- **Work to complete**
Beneath this line is the data. Output exactly the lines from the line with "[r2SCAN] USb (space" to the line with "[PET-MAD-S 1.6+D3(BJ) (machine-learned", both ends included, and nothing more.

- **Records provided**
============================================================
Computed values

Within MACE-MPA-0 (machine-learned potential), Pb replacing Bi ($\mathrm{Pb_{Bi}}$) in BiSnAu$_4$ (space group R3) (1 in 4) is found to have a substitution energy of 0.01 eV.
============================================================
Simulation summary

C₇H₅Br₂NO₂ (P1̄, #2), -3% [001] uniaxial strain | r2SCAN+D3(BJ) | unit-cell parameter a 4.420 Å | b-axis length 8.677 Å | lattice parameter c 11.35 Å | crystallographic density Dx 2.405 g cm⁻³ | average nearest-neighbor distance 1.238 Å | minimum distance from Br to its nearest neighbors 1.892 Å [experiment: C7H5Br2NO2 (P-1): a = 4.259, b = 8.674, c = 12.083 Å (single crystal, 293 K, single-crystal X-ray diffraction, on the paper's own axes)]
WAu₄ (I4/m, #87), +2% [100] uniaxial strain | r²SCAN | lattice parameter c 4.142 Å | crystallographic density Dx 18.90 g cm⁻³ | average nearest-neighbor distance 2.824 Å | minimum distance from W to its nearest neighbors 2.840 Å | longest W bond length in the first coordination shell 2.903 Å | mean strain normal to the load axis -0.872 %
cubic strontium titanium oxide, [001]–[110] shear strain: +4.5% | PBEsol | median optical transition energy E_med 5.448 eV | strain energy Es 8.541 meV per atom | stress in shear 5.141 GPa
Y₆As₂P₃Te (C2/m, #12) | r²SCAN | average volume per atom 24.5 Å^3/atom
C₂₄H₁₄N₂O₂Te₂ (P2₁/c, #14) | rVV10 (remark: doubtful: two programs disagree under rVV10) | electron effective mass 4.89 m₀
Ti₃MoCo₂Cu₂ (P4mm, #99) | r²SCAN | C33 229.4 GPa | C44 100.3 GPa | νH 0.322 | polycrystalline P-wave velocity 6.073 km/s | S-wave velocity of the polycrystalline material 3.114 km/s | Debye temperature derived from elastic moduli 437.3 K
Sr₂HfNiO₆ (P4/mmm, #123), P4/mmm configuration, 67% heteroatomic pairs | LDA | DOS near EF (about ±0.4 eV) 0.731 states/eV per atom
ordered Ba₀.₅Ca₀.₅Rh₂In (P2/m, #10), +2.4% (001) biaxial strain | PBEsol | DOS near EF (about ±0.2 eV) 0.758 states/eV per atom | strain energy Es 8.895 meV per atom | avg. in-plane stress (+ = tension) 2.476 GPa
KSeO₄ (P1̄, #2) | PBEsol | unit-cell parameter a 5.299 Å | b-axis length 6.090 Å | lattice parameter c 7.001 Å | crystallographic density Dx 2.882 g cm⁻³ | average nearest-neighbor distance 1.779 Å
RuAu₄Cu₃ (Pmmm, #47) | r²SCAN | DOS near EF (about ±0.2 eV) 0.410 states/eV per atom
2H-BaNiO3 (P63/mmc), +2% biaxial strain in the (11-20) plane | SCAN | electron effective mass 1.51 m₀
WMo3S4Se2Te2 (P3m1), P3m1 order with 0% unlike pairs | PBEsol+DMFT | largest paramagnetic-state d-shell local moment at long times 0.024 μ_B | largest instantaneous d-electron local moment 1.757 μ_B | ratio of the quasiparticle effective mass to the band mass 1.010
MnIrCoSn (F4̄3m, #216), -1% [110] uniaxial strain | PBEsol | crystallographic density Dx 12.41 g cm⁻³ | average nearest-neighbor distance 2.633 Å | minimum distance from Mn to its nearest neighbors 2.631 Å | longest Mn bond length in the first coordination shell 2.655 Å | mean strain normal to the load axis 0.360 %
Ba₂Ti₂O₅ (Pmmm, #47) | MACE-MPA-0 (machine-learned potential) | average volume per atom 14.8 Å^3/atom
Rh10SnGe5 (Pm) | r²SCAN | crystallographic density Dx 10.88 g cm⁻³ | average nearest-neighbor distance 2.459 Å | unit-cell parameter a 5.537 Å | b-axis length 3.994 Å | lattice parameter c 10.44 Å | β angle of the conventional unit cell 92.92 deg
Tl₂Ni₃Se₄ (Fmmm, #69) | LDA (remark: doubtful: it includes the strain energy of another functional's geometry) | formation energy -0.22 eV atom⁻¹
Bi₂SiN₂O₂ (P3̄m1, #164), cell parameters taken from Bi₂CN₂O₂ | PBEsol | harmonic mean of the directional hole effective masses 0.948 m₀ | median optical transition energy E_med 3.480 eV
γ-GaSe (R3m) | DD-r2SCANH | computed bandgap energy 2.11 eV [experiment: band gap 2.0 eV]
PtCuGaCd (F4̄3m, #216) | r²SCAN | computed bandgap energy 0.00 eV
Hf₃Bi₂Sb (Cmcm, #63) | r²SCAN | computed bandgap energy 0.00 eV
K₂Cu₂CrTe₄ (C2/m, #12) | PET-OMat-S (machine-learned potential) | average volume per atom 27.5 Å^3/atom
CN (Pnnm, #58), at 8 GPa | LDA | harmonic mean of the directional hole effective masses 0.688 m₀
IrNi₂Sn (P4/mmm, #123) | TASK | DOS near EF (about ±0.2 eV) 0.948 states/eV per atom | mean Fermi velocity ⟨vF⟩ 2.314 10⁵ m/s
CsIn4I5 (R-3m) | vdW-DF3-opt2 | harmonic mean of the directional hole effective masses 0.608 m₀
============================================================
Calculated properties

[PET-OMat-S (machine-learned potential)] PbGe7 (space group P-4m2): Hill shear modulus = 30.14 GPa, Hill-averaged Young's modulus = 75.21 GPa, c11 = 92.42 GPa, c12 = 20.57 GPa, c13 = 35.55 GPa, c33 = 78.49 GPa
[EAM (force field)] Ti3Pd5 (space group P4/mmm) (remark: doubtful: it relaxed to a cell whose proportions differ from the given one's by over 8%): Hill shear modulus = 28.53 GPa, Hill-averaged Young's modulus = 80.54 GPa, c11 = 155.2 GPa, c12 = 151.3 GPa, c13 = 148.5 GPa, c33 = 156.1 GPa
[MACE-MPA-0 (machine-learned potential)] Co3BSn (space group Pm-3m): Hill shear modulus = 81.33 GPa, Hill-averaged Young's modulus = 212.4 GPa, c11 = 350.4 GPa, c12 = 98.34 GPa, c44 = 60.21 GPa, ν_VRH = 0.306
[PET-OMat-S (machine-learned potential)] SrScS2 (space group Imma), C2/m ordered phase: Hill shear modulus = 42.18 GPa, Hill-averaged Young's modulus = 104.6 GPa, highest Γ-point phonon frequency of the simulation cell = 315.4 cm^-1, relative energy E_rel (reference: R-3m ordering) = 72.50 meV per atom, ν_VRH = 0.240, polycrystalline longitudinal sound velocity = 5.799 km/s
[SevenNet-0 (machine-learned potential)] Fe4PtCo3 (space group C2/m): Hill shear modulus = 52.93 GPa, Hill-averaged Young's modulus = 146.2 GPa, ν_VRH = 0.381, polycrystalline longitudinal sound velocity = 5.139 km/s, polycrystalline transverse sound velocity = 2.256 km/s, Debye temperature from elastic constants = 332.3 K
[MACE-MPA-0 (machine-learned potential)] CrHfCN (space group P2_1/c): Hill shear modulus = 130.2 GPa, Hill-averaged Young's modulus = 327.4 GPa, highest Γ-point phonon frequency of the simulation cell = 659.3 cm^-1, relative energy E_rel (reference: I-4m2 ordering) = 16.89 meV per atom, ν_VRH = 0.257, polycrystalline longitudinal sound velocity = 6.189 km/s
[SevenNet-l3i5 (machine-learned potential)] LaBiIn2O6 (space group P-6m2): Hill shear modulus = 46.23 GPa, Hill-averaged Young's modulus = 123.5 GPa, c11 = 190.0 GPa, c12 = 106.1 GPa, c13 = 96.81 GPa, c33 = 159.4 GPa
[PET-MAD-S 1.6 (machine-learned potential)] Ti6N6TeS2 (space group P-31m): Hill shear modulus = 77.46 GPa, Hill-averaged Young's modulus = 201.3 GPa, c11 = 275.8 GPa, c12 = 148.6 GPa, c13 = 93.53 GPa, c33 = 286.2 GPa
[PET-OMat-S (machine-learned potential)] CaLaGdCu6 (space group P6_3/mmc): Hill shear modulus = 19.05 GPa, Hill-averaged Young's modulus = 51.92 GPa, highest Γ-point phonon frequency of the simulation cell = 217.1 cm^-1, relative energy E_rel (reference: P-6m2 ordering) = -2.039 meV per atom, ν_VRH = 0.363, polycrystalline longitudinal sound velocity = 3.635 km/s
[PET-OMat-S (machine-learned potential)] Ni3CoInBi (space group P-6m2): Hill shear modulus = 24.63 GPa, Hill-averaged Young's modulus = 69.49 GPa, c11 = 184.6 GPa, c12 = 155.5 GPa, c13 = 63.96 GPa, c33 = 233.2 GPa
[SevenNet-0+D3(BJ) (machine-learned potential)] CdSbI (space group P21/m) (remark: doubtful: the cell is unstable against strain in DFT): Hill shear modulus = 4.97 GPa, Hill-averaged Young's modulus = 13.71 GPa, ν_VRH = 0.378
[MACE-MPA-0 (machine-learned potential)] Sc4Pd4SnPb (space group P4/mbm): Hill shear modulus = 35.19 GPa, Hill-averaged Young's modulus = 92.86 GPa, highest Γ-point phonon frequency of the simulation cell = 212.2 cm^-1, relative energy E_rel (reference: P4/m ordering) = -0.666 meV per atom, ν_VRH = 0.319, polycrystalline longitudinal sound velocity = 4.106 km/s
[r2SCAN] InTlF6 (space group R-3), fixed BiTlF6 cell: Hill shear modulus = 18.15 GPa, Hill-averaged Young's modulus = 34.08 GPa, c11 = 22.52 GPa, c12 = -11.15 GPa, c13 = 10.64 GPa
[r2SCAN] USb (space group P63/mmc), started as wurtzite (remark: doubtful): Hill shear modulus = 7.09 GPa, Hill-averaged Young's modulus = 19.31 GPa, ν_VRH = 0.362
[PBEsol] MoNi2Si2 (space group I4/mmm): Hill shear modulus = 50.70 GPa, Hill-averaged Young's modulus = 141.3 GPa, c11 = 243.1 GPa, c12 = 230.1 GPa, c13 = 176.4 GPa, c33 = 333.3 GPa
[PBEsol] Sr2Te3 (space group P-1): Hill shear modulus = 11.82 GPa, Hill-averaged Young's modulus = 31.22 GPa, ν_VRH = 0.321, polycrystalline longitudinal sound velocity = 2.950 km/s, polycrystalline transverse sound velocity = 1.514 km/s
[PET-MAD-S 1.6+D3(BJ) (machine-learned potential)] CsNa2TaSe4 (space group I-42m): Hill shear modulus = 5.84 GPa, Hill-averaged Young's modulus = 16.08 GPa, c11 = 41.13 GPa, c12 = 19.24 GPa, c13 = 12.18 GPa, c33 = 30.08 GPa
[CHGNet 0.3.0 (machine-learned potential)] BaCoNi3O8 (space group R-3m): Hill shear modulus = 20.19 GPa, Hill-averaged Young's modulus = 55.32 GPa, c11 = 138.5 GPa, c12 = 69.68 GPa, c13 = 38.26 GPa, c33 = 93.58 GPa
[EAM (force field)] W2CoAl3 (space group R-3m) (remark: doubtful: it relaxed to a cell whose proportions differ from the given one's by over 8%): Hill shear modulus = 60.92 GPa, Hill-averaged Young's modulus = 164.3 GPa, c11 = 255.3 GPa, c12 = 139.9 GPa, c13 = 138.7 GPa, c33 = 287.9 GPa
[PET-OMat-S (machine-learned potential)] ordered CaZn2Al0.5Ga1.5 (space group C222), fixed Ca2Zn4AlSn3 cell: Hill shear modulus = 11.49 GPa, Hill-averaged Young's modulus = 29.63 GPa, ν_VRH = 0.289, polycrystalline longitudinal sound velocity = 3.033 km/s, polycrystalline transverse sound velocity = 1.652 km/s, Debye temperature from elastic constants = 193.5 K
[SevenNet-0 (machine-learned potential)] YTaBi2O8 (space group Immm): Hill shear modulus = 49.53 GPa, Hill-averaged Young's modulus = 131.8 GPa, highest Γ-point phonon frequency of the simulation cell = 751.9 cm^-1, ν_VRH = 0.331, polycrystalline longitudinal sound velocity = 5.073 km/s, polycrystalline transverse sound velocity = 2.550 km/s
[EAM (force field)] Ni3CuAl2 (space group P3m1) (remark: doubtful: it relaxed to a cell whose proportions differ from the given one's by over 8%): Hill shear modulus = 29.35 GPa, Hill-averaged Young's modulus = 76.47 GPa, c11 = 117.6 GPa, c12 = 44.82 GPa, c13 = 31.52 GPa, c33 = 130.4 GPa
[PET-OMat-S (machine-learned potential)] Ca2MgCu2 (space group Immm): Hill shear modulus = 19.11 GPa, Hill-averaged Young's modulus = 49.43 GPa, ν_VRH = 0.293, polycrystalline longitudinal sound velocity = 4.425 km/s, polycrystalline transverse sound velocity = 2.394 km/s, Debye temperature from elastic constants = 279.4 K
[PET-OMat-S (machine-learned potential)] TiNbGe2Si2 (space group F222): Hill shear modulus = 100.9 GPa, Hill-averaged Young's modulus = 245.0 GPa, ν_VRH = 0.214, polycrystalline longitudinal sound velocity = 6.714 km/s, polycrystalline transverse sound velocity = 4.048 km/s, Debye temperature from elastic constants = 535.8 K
============================================================
- **Solution for this task**
[r2SCAN] USb (space group P63/mmc), started as wurtzite (remark: doubtful): Hill shear modulus = 7.09 GPa, Hill-averaged Young's modulus = 19.31 GPa, ν_VRH = 0.362
[PBEsol] MoNi2Si2 (space group I4/mmm): Hill shear modulus = 50.70 GPa, Hill-averaged Young's modulus = 141.3 GPa, c11 = 243.1 GPa, c12 = 230.1 GPa, c13 = 176.4 GPa, c33 = 333.3 GPa
[PBEsol] Sr2Te3 (space group P-1): Hill shear modulus = 11.82 GPa, Hill-averaged Young's modulus = 31.22 GPa, ν_VRH = 0.321, polycrystalline longitudinal sound velocity = 2.950 km/s, polycrystalline transverse sound velocity = 1.514 km/s
[PET-MAD-S 1.6+D3(BJ) (machine-learned potential)] CsNa2TaSe4 (space group I-42m): Hill shear modulus = 5.84 GPa, Hill-averaged Young's modulus = 16.08 GPa, c11 = 41.13 GPa, c12 = 19.24 GPa, c13 = 12.18 GPa, c33 = 30.08 GPa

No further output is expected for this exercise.